There's a ton more. Nada Amin's talks on the last two papers are excellent also:

https://www.youtube.com/watch?v=QuJ-cEvH_oI https://www.youtube.com/watch?v=Ywy_eSzCLi8

Oh, and I forgot my favorite: Functional Pearl: A SQL to C Compiler in 500 Lines of Code https://www.cs.purdue.edu/homes/rompf/papers/rompf-icfp15.pd...

Some really mind-blowing stuff.

dman · on Aug 27, 2018

Thanks for taking the time to share pointers to other papers! If there is one thing I like better than a post linking to a paper I want to read, its a post linking to a paper I want to read and with comments linking to other related work.

zokier · on Aug 27, 2018

Worth pointing out that "Lightweight Modular Staging: A Pragmatic Approach to Runtime Code Generation and Compiled DSLs" is also co-authored by Martin Odersky of Scala fame. Definitely looks like good stuff.

tiarkrompf · on Aug 28, 2018

No surprise here, as Martin was my PhD advisor :)

tiarkrompf · on Aug 28, 2018

Thank you -- made my day!

tiarkrompf · on Aug 28, 2018

Hi all,

Author here, great to see our paper on the front page today. Happy to answer any questions!

Since Spark was already mentioned in the comments, you might be interesting in the parallel/follow-on work we did applying similar techniques to accelerate Spark:

"Flare: Optimizing Apache Spark for Scale-Up Architectures and Medium-Size Data" (to appear at OSDI, preprint here: https://www.cs.purdue.edu/homes/rompf/papers/essertel-osdi18...)

If you're running Spark in production and are interested in trying it out, please leave your contact data here: https://flaredata.github.io. We're a small team and have a long waitlist, but should have some open slots in our private beta program this Fall.

Cheers, - Tiark

chrisaycock · on Aug 28, 2018

I'm glad to see the paper specifically contrast iterator approaches (pull model) versus a "data-centric" approach (push model). This was indeed the issue I've seen with Apache Spark's RDD.
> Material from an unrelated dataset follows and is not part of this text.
diamond cubic Si (Fd-3m), interstitial Al, charge +2, spin 1/2, about Td symmetry, nucleus: Si with 4 Si at 2.35 to 2.36 Å, 4.54 Å from the atom with the most spin, mean of 12 alike; PBEsol on HSE06 geometries (remark: another electronic state than HSE06's; not a gapped ground state in this method; the isotropic part lacks core polarization); isotropic HFCC of ²⁹Si: 0.10 MHz; anisotropic ²⁹Si hyperfine constant b (A∥ = a + 2b): 0.07 MHz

Imagine a common pipeline:

  - input data
  - process data
  - output data

Using iterators, the output logic loops over an abstract next() interface provided by the process logic, which in turn loops over another abstract next() interface provided by the input logic. Given a long enough chain of dependent processes, the CPU's cache will be obliterated.

If we were to write code in a regular programming language by hand, we would never use such an inverted model. Instead, we would directly input the data, process it, and then output it. That's exactly what the paper proposes; the authors supply a callback function at the major stages of query evaluation. They use this model in the context of writing a compiler to speed query execution.
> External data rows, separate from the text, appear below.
a-In-Ga-O (cation ratio In:Ga = 1:1), O atom (bonded to 1 In and 3 Ga; to 1 In and 2 Ga without the defect; 3.07 Å from the defect) at an O vacancy (charge +2; the missing O was bonded to 1 In and 2 Ga; nearest metals Ga at 1.8 Å, In at 2.3 Å, Ga at 2.7 Å, Ga at 2.8 Å and In at 3.2 Å) by r²SCAN (remark: not checked against measurements; a learned potential made the glass; includes a lasting rearrangement of the glass; without the cell's charged background, about 0.2 eV higher per unit of positive charge; with the core hole its sign may differ) → initial-state oxygen 1s core-electron binding energy minus its mean value in the film without defects 0.20 eV, initial-state oxygen 1s core-electron binding energy minus that of the same atom without the defect 0.03 eV
a-In-Ga-O (cation ratio In:Ga = 2:1), O atom (bonded to 3 In; 2.82 Å from the defect) at interstitial H (charge -1; as a hydroxyl; nearest metals Ga at 2.4 Å, In at 2.7 Å, In at 2.8 Å, In at 2.8 Å and In at 3.2 Å) by r²SCAN (remark: not checked against measurements; a learned potential made the glass; it may ionize in a larger cell; metals trap two of the electrons, and in HSE06 such forms are almost never as stable as charge +1; without the cell's charged background, about 0.2 eV higher per unit of positive charge; with the core hole its sign may differ) → initial-state oxygen 1s core-electron binding energy minus its mean value in the film without defects -0.42 eV, initial-state oxygen 1s core-electron binding energy minus that of the same atom without the defect 0.18 eV
amorphous In-Ga-Zn oxide (In:Ga:Zn = 2:3:1), O atom (bonded to 1 In and 2 Ga; 2.86 Å from the defect) at interstitial H (charge -1; as a hydroxyl; nearest metals Ga at 2.5 Å, Ga at 2.6 Å, Ga at 2.6 Å, In at 2.9 Å and In at 2.9 Å) by r²SCAN (remark: not checked against measurements; a learned potential made the glass; it may ionize in a larger cell; metals trap two of the electrons, and in HSE06 such forms are almost never as stable as charge +1; without the cell's charged background, about 0.2 eV higher per unit of positive charge; with the core hole its sign may differ) → initial-state oxygen 1s core-electron binding energy minus its mean value in the film without defects -0.15 eV, initial-state oxygen 1s core-electron binding energy minus that of the same atom without the defect -0.42 eV
amorphous In-Ga oxide (In:Ga = 1:5), O atom (bonded to 2 In and 2 Ga; 3.90 Å from the defect) at interstitial H (charge +1; as a hydroxyl; nearest metals In at 2.4 Å, Ga at 2.5 Å, In at 2.6 Å, Ga at 3.0 Å and Ga at 3.4 Å) by r²SCAN (remark: not checked against measurements; a learned potential made the glass; without the cell's charged background, about 0.2 eV higher per unit of positive charge; with the core hole its sign may differ) → initial-state oxygen 1s core-electron binding energy minus its mean value in the film without defects 0.48 eV, initial-state oxygen 1s core-electron binding energy minus that of the same atom without the defect 0.30 eV
amorphous In2O3, O atom (bonded to 3 In; 3.05 Å from the defect) at an O vacancy holding one H (charge +1; as H on metal; the missing O was bonded to 3 In; nearest metals In at 2.0 Å, In at 2.2 Å, In at 2.5 Å, In at 3.2 Å and In at 3.7 Å) by r²SCAN (remark: not checked against measurements; a learned potential made the glass; without the cell's charged background, about 0.2 eV higher per unit of positive charge; with the core hole its sign may differ) → initial-state oxygen 1s core-electron binding energy minus its mean value in the film without defects 0.15 eV, initial-state oxygen 1s core-electron binding energy minus that of the same atom without the defect 0.11 eV
a-Ga-Zn-O (cation ratio Ga:Zn = 1:1), O atom (bonded to 3 Ga; 2.86 Å from the defect) at an O vacancy holding one H (charge +1; as H on metal; the missing O was bonded to 3 Ga; nearest metals Ga at 1.7 Å, Ga at 2.0 Å, Ga at 2.7 Å, Zn at 3.2 Å and Zn at 3.2 Å) by r²SCAN (remark: not checked against measurements; a learned potential made the glass; without the cell's charged background, about 0.2 eV higher per unit of positive charge; with the core hole its sign may differ) → initial-state oxygen 1s core-electron binding energy minus its mean value in the film without defects 0.22 eV, initial-state oxygen 1s core-electron binding energy minus that of the same atom without the defect 0.10 eV
a-In-Zn-O (cation ratio In:Zn = 5:1), O atom (bonded to 2 In and 2 Zn; 3.98 Å from the defect) at interstitial H (charge +1; as a hydroxyl; nearest metals In at 2.6 Å, In at 2.7 Å, In at 2.9 Å, In at 3.0 Å and In at 3.2 Å) by r²SCAN (remark: not checked against measurements; a learned potential made the glass; without the cell's charged background, about 0.2 eV higher per unit of positive charge; with the core hole its sign may differ) → initial-state oxygen 1s core-electron binding energy minus its mean value in the film without defects -0.04 eV, initial-state oxygen 1s core-electron binding energy minus that of the same atom without the defect 0.24 eV
a-Ga2O3, O atom (bonded to 3 Ga; to 4 Ga without the defect; 3.61 Å from the defect) at interstitial H (charge +1; as a hydroxyl; nearest metals Ga at 2.4 Å, Ga at 2.6 Å, Ga at 2.6 Å, Ga at 3.1 Å and Ga at 3.4 Å) by r²SCAN (remark: not checked against measurements; a learned potential made the glass; includes a lasting rearrangement of the glass; without the cell's charged background, about 0.2 eV higher per unit of positive charge; with the core hole its sign may differ) → initial-state oxygen 1s core-electron binding energy minus its mean value in the film without defects 0.19 eV, initial-state oxygen 1s core-electron binding energy minus that of the same atom without the defect -0.42 eV
a-Ga-Zn-O (cation ratio Ga:Zn = 2:1), O atom (bonded to 2 Ga and 1 Zn; 3.00 Å from the defect) at interstitial H (charge -1; as a hydroxyl; nearest metals Ga at 2.5 Å, Ga at 2.5 Å, Zn at 2.6 Å, Zn at 2.7 Å and Ga at 3.1 Å) by r²SCAN (remark: not checked against measurements; a learned potential made the glass; metals trap two of the electrons, and in HSE06 such forms are almost never as stable as charge +1; includes a lasting rearrangement of the glass; without the cell's charged background, about 0.2 eV higher per unit of positive charge; with the core hole its sign may differ) → initial-state oxygen 1s core-electron binding energy minus its mean value in the film without defects -0.10 eV, initial-state oxygen 1s core-electron binding energy minus that of the same atom without the defect -0.31 eV
a-In-Zn-O (cation ratio In:Zn = 1:3), O atom (bonded to 1 In and 3 Zn; 3.39 Å from the defect) at an O vacancy holding one H (charge -1; as H on metal; the missing O was bonded to 1 In and 3 Zn; nearest metals Zn at 2.0 Å, Zn at 2.1 Å, Zn at 2.4 Å, In at 2.5 Å and Zn at 3.1 Å) by r²SCAN (remark: not checked against measurements; a learned potential made the glass; it may ionize in a larger cell; metals trap two of the electrons, and in HSE06 such forms are almost never as stable as charge +1; includes a lasting rearrangement of the glass; without the cell's charged background, about 0.2 eV higher per unit of positive charge; with the core hole its sign may differ) → initial-state oxygen 1s core-electron binding energy minus its mean value in the film without defects 0.20 eV, initial-state oxygen 1s core-electron binding energy minus that of the same atom without the defect 0.16 eV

It's worth noting that the Spark maintainers also realized that iterators have bad performance and that newer versions of Spark follow the compiler approach:

https://databricks.com/blog/2016/05/23/apache-spark-as-a-com...

atombender · on Aug 28, 2018

As someone working on exactly such a query engine, this is very interesting, thanks.
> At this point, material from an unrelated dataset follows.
Simulation summary

r²SCAN+rVV10 gives monoclinic Na2AlGaSi4O12 (C2) (remark: doubtful: it includes the strain energy of another functional's geometry) a NaAlSi2O6–NaGaSi2O6 mixing energy (C2/c endmembers as reference) of 0.436 meV atom⁻¹.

It's worth noting that Rust uses iterators extensively, yet is able to get around much of the issues with the pull model by being able to optimize and inline iteration loops.

I believe its starting point for getting good performance here is by making iterators — i.e., the std::iter::Iterator trait — a first-class trait. For example, "for v in iter" knows about how to loop over iterators, and "for v in values" sees if "values" implements the IntoIter trait to turn it into an iterator. Rust also avoids vtable lookup when the value is not a polymorphic boxed trait. Together, this means it can aggressively inline and unroll iteration loops. I'm sure they use other tricks, as well.

voidmain · on Aug 28, 2018

Not all kinds of query plans can be expressed as nested loops, though. Index intersections and other ordered merge operations are very useful, and how do you do them with only nested loop plans?